The IMO Q is a cheap phone. A really cheap phone, if you shop around enough.

In the UK, for example, it’s been seen on sale for as little as £24.99. At that price, it’s hard to complain about quality issues – but they do exist, and make the IMO Q much less attractive if you’re looking at paying closer to the £50/$50 standard price.

The cameras are poor and the design boring, but the one part that should really put you off is performance. It’s slow enough to be a pain to use much of the time.

Related: Best Cheap Phones
IMO Q 5

IMO Q — Design

A phone this cheap doesn’t need much of a personality to get by, and the only reason friends might take interest in the IMO Q is because they’ve not seen the IMO logo on the back before. It’s a small plastic phone with a metallic grey finish.

It looks and feels like what it is: a simple entry-level phone. A small screen makes its size manageable even for kiddy hands, and the curved back is comfortable enough to hold.

The IMO Q is dull, but perfectly sensible design-wise. For example, it uses soft keys below the screen rather than relying on software buttons. With a small-screen phone like this, that’s a good idea, as it leaves more of the display free for the Android interface.

It’s not an entirely plain grey rectangle either. There’s a subtle two-tone look here, with a lighter bar running down its sides. This attaches to the removable battery cover, under which you find the battery (removable), Micro SIM and microSD card slot. I wouldn’t advise taking the back off too often, though, as one of the clips has already become a bit loose on my review sample.

There’s 8GB of storage, leaving you with a couple of gigabytes onto which you can load apps. That’s not a lot, but is enough for one big game and a bunch of smaller apps.

There are no extra features, though – we’re still way off phones this cheap having things like fingerprint scanners.

IMO Q 17

IMO Q — Screen

The IMO Q also has a basic screen – so basic that it’s quite a rarity. It’s a 4-inch 480 x 800 pixel TN LCD touchscreen.
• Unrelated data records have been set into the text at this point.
O9 -0.00300 0.00517 -0.00916
O10 0.00102 0.00066 0.00868
O11 -0.00083 -0.00059 0.00055
O12 -0.00295 0.00818 0.00085
O13 0.00203 -0.00148 0.00090
O14 -0.00093 -0.00137 -0.00074
O15 0.00031 -0.00068 -0.00111
O16 -0.02355 0.00177 0.00027
O17 0.00032 -0.00427 -0.00437
O18 0.00230 -0.00032 0.00489
O19 -0.00082 0.00157 0.00027
O20 -0.00711 -0.00561 0.00066
O21 -0.00123 -0.00283 -0.00126
O22 -0.00071 -0.00503 -0.00071
O23 -0.00261 -0.00023 0.00060
O24 -0.10638 -0.01616 0.00507
O25 0.00542 0.00390 0.00140
O26 0.00589 0.00235 -0.00298
O27 0.00048 -0.00057 0.00096
O28 0.00045 0.01748 -0.00031
O29 -0.00840 -0.00208 0.01366
O30 -0.00647 -0.00247 -0.00946
O31 0.00068 0.00160 -0.00051
O32 0.45451 0.14870 0.03612
O33 -0.00314 0.00297 -0.00025
O34 -0.00119 0.00078 -0.00121
O35 -0.00146 -0.00150 -0.00082
O36 -0.02255 -0.03039 -0.00125
Mg1 -0.00469 0.00160 -0.00244
Mg2 -0.00475 0.00088 0.00199
Mg3 0.00530 -0.01406 -0.00745
Mg4 0.01294 0.00158 -0.00682
Mg5 0.01280 0.00163 0.00705
Mg6 0.00368 0.01167 -0.00189
Mg7 0.00012 0.00187 0.00024
Mg8 -0.01599 0.00569 0.00640
Mg9 -0.04427 0.01397 -0.02058
Ga1 0.00140 -0.00225 -0.00177
Ga2 -0.00119 -0.00229 -0.00013
Ga3 -0.00407 0.00033 0.00399
Ga4 -0.02355 0.00975 -0.01181
Ga5 -0.00071 -0.00237 0.00411
Ga6 0.00643 0.00469 -0.00175

O32 moved by 0.00750 0.01299 0.00000
B1 0.00077 -0.00083 0.00133
B2 0.00262 -0.00102 -0.00119
B3 0.00220 -0.00148 -0.00030
B4 -0.00026 -0.01714 -0.00011
B5 -0.00080 -0.00041 0.00042
B6 -0.00410 -0.00676 -0.00071
B7 -0.00004 0.00678 0.00629
B8 0.18147 0.17478 -0.00214
B9 -0.00036 0.00089 -0.00064
B10 0.00590 0.01291 0.00191
B11 -0.00643 -0.00439 -0.00100
B12 -0.02298 0.00413 0.00003
O1 0.00195 0.00043 0.00122
O2 0.00232 -0.00083 -0.00164
O3 0.00074 0.00005 -0.00092
O4 0.04312 0.10095 -0.00675
O5 -0.00066 -0.00033 -0.00139
O6 -0.00078 0.00146 0.00015
O7 0.00105 0.00168 -0.00157
O8 0.00783 0.00482 0.00159
O9 -0.00829 -0.00177 -0.00430
O10 -0.00207 -0.00788 -0.00048
O11 -0.00196 0.00117 -0.00186
O12 -0.01021 0.00901 0.00150
O13 0.00307 0.00417 -0.00259
O14 -0.00197 0.00302 0.00139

Most phones use more advanced IPS LCDs, the difference being that TN panels suffer from contrast shift when tilted at certain angles. This makes colours invert with an extreme tilt, and make the screen look either dull or washed-out at a slight tilt. Take a look:

IMO Q 15
At an extreme angle, the colours invert

The IMO Q only looks right dead-on – a clear sign that we’re dealing with a low-quality phone. Display colours are fairly anaemic too, and the way the image changes as soon as the screen is tilted makes contrast seem poor, even if it is passable when you look at the screen at a perfect 90 degrees. Motion handling is bad as well. Scroll through the settings menu and text becomes almost illegible thanks to, presumably, the slow screen refresh rate or response time.

IMO Q 25

There’s also no automatic brightness mode. You have to manually alter the brightness slider to suit your environment.

However, I was slightly surprised by how, with most apps, the low 480 x 800-pixel resolution looks fine across the 4-inch screen. Sharpness is worse than on a 5-inch 720p screen like the old Moto G’s, but doesn’t suddenly seem like the phone screen equivalent of Minecraft.